WHAT TO PRODUCE.
According to the source text on testing a web application for Microsoft 70-486, which unit testing framework is the writer's personal choice?

SOURCE TEXT.
Saturday, January 16, 2016

Microsoft 70-486: Test a web application

Exam Objectives


Create and run unit tests (for example, use the Assert class), create mocks; create and run web tests, including using Browser Link; debug a web application in multiple browsers and mobile emulators

Quick Overview of Training Materials


Isolating Code Under Test with Microsoft Fakes
MSDN - Understanding Web Tests
YouTube - Creating Web Test and Load Test using Microsoft Visual Studio
YouTube - Load Testing SharePoint 2013 using Visual Studio 2013
My four part post on unit testing: Setup, Fake Database, Fake Context, Writing Tests


Create and run unit tests


My four part post on unit testing goes into such depth on the subject, I really struggled with what I could even add here.  Whole books have been written on the subject (The Art of Unit Testing is a worthwhile read), so I'll keep it pretty brief and general with a couple quick examples.

Automated tests come in a number of different flavors depending on the level of the application they are working against.  Unit tests are the most granular tests, and should only exercise one piece of logic.  Unit tests are usually written using a unit testing framework such as the Microsoft Unit Testing Framework or NUnit (my personal choice).  The OReilly text gives four criteria for what constitutes a unit test:
  • Atomic - tests only one piece of functionality
  • Repeatable - test pass/fail should not change based on the environment
  • Isolated - does not depend on other tests or other external dependencies (i.e. a database)

SUPPLIED ENTRIES.
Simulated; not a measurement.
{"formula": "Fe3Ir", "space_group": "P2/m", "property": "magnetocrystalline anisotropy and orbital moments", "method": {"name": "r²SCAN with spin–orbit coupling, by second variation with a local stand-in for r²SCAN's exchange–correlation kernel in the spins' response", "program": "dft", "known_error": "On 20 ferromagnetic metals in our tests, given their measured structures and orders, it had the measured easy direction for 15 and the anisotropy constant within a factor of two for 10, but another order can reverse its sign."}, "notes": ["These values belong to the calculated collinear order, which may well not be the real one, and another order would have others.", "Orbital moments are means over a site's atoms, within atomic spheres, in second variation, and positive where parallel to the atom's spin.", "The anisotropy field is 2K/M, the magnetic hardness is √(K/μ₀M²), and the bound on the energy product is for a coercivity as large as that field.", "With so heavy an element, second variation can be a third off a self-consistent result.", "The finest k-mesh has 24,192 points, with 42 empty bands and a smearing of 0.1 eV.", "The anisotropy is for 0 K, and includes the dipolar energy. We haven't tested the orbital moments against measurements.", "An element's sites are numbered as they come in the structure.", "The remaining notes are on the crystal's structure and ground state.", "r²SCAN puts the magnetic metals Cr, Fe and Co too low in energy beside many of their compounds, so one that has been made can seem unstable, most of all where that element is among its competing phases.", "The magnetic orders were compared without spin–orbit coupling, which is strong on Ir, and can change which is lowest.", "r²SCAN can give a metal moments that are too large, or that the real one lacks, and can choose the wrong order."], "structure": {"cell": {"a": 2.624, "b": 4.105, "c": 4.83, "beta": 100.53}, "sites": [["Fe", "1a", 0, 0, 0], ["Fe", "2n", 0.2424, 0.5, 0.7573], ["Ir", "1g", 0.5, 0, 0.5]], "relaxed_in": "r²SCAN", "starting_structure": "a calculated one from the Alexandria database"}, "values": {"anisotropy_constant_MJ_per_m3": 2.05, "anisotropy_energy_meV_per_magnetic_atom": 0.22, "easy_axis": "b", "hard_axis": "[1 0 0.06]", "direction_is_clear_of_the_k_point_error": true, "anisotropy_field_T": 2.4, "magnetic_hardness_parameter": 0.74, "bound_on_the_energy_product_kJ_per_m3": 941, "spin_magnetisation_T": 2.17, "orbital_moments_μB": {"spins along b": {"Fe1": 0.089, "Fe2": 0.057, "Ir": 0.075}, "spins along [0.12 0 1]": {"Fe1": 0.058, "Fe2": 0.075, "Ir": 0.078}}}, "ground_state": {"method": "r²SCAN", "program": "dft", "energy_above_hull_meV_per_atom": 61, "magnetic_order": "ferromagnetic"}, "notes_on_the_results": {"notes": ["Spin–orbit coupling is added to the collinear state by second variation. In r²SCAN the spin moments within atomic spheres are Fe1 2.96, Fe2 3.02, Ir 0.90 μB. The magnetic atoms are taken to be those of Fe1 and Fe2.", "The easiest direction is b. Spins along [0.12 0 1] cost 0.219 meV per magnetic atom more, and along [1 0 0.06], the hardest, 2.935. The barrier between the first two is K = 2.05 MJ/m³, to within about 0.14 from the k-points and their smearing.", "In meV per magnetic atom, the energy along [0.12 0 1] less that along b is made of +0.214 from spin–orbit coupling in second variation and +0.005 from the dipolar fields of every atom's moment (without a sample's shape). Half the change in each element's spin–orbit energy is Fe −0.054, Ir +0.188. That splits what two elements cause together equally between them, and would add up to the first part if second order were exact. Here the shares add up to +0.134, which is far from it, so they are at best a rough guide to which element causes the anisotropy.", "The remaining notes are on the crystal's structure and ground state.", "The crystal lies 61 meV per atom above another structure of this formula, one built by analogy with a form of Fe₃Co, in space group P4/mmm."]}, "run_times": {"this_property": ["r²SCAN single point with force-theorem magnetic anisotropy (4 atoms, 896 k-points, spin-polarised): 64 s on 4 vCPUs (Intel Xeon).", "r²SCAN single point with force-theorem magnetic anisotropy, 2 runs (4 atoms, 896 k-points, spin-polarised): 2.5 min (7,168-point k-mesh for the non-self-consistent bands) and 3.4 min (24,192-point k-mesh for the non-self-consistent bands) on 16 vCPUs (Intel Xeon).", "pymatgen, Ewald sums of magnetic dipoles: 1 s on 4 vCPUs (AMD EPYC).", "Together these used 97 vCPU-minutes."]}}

---

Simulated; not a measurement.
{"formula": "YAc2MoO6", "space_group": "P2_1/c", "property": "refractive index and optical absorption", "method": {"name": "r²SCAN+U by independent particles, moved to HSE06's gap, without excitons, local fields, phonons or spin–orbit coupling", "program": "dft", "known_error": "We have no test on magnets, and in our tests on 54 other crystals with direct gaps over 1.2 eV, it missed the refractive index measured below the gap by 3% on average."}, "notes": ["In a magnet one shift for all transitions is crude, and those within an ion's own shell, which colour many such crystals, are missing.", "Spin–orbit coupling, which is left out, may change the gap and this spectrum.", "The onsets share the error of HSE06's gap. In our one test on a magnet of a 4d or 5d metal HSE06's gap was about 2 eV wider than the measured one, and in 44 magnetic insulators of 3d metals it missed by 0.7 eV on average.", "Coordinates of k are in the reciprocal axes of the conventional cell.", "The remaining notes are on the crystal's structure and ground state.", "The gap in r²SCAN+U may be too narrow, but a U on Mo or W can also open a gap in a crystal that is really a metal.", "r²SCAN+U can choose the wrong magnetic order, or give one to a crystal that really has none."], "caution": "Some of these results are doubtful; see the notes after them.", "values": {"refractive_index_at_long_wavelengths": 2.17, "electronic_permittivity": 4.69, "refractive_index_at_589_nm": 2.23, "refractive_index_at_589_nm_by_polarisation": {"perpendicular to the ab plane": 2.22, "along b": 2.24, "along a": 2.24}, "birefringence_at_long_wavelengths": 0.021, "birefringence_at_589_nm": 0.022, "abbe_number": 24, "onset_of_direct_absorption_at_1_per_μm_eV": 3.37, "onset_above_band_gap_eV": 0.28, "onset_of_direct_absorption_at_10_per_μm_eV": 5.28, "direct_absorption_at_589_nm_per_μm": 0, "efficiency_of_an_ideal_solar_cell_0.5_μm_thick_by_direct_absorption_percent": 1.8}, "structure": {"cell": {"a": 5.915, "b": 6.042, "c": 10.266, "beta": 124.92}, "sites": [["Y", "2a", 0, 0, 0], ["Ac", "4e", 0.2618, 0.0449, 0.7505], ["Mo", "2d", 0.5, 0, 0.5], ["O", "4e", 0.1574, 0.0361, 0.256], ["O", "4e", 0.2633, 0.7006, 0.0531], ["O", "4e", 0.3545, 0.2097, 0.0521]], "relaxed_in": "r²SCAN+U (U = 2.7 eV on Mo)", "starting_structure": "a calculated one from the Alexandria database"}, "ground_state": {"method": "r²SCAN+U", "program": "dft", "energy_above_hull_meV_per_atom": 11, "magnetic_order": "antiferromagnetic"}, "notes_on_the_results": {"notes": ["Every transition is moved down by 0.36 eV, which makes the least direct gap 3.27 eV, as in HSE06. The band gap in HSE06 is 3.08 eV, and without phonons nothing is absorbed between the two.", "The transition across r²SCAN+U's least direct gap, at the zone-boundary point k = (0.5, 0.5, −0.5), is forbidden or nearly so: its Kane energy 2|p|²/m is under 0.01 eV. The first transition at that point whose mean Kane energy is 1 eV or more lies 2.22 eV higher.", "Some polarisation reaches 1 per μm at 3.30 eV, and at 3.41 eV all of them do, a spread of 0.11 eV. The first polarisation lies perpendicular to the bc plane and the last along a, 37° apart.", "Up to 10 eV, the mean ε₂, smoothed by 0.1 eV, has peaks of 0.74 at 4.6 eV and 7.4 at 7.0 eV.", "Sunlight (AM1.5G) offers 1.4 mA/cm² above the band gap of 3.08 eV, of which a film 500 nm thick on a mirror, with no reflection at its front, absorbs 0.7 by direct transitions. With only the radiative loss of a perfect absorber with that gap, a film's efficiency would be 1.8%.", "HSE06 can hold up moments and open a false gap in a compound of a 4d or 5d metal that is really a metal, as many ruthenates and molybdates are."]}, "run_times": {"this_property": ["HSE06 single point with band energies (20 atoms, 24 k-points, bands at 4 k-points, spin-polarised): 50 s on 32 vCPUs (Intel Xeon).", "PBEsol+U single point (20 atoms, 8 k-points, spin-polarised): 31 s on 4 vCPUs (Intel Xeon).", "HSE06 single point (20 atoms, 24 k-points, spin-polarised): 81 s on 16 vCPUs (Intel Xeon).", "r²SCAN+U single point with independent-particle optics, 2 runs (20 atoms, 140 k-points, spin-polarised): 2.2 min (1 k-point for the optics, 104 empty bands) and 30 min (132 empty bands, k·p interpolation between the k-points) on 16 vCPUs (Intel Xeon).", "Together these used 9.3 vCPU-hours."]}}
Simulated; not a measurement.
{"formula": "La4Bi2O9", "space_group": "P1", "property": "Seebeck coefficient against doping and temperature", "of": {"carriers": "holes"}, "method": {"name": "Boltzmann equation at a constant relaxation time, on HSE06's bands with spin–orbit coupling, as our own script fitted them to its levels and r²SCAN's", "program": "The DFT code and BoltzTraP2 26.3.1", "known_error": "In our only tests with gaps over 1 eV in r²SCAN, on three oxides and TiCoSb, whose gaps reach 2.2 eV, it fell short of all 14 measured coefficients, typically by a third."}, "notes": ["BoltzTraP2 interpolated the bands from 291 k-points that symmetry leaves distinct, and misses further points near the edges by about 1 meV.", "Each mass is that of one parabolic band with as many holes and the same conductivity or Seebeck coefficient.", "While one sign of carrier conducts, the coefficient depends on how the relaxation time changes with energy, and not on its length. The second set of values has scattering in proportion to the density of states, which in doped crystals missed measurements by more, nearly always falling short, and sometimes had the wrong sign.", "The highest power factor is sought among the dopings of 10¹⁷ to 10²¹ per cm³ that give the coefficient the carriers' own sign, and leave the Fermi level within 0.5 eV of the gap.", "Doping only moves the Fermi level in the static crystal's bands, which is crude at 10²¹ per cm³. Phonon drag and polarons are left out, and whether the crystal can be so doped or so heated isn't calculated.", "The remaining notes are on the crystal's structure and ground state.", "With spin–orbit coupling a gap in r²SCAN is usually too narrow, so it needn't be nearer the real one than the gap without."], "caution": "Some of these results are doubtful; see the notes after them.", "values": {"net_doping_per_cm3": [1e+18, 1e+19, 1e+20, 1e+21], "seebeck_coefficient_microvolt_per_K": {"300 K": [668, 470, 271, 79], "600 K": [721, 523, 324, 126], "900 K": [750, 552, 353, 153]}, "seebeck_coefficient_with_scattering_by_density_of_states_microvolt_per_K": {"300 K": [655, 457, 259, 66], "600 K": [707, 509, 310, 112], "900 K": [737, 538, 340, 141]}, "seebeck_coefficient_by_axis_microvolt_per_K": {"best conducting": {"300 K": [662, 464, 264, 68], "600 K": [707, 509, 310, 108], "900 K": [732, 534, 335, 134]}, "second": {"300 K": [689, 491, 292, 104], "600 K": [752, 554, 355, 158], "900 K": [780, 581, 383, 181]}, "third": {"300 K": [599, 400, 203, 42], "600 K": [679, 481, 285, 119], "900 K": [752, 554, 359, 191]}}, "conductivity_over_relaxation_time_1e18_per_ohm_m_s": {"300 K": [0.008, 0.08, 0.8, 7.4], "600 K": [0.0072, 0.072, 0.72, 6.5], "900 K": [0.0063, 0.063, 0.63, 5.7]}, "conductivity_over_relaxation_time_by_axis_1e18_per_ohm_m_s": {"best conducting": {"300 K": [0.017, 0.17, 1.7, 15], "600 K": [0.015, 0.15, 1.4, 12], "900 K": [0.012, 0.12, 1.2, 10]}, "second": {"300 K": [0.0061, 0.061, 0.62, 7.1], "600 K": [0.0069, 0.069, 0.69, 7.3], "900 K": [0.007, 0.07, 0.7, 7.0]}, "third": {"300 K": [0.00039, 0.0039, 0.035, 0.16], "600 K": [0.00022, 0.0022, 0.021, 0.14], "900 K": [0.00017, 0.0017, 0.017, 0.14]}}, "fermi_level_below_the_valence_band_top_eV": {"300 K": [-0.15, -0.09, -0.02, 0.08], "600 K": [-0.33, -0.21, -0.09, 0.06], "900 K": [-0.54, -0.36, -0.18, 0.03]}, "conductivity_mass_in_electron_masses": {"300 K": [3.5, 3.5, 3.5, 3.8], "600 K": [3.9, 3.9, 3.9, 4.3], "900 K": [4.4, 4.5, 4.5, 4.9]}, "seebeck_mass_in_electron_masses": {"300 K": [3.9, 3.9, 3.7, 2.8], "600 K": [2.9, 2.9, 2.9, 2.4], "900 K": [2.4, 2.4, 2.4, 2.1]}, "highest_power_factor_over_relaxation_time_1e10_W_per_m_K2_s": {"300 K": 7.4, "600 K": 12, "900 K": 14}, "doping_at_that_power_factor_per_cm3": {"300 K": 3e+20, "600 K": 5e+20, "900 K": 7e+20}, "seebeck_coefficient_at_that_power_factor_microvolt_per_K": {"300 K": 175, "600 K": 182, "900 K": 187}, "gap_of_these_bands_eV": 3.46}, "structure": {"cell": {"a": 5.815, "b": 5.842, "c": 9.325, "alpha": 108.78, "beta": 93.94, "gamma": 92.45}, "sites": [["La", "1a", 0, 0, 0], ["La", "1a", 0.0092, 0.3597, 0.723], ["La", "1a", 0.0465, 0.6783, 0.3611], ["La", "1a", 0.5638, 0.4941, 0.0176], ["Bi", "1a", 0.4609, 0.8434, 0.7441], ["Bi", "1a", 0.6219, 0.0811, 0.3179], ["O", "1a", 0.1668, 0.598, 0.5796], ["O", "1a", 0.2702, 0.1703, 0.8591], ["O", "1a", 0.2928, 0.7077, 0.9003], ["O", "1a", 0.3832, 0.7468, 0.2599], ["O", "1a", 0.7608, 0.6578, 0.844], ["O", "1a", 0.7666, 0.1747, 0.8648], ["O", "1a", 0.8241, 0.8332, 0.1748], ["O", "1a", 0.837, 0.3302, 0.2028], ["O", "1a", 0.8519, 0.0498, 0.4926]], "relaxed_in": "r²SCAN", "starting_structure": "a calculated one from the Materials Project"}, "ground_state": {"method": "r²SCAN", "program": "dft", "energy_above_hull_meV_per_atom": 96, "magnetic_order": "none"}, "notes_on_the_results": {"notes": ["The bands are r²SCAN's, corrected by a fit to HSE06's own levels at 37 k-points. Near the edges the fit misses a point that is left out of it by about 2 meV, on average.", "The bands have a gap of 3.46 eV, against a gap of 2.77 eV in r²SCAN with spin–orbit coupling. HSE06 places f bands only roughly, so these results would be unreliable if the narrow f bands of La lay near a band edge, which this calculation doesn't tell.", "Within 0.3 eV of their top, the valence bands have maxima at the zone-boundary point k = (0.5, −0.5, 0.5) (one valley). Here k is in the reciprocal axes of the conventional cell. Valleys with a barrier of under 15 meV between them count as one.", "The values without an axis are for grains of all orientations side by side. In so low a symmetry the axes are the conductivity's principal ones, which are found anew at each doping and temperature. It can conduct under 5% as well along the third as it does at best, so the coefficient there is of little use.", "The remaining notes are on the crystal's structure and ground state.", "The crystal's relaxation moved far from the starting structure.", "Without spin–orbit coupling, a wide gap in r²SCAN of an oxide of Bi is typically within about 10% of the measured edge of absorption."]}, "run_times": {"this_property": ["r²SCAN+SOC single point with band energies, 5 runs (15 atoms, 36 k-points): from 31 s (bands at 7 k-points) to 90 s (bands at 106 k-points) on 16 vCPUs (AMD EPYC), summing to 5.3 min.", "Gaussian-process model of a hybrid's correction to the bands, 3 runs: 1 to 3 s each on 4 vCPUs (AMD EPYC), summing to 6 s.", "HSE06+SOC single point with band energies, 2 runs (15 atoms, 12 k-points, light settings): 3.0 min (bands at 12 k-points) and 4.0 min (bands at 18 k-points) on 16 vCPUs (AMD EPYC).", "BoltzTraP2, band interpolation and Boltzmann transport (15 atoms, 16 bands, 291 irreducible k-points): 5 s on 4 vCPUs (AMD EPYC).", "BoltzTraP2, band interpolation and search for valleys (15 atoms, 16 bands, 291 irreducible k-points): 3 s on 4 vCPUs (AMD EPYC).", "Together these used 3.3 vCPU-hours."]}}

...

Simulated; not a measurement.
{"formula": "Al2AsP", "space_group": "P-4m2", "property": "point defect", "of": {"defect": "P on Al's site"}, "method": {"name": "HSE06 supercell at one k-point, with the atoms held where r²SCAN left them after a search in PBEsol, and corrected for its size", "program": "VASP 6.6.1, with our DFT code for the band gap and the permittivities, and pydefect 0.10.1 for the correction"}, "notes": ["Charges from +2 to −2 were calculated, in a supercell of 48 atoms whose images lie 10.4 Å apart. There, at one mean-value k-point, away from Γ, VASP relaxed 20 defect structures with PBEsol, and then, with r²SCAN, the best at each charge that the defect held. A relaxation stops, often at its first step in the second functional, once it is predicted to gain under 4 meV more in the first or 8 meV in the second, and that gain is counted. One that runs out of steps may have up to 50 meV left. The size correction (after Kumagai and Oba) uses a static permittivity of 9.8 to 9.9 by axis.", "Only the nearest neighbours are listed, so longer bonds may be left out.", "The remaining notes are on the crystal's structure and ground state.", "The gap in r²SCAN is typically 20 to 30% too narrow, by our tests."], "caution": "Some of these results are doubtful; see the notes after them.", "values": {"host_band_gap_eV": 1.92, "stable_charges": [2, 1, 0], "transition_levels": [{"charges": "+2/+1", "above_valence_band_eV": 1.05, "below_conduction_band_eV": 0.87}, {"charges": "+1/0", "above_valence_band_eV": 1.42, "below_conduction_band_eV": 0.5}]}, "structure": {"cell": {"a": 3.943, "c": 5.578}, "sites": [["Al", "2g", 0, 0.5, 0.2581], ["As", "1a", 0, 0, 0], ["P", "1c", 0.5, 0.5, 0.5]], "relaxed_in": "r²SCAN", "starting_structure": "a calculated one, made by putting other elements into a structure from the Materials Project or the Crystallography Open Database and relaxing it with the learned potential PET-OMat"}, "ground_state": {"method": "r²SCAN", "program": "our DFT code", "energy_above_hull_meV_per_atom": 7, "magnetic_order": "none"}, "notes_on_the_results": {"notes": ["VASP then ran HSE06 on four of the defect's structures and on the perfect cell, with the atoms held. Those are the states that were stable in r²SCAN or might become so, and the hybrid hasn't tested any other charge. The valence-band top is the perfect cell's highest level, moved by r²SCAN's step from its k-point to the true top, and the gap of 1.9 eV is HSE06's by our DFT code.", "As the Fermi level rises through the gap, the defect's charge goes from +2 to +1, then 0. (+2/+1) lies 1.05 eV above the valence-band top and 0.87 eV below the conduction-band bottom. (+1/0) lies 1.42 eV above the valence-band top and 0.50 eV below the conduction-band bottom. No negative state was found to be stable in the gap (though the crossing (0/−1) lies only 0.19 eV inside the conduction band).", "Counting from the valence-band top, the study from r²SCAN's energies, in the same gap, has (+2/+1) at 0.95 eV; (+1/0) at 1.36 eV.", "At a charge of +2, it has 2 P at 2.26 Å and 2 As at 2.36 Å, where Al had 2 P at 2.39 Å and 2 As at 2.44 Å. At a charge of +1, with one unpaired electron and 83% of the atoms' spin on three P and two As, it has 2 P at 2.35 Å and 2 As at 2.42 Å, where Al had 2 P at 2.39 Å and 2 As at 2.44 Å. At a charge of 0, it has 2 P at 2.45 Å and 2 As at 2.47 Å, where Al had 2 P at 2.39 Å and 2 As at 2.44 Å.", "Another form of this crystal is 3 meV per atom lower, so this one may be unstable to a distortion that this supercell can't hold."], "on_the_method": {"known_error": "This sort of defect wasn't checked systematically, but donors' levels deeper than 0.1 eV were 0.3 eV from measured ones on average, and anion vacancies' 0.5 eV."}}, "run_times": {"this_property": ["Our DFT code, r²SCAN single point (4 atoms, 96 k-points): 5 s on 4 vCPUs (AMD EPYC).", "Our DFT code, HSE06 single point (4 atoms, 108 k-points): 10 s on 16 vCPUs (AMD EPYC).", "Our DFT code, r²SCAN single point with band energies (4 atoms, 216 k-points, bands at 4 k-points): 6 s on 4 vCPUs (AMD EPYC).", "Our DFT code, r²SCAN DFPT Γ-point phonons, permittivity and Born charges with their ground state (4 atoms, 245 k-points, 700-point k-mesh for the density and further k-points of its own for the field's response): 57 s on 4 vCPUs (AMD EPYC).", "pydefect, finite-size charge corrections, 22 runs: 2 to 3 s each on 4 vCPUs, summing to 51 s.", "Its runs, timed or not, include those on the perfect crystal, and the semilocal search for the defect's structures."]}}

EXPECTED OUTPUT.
NUnit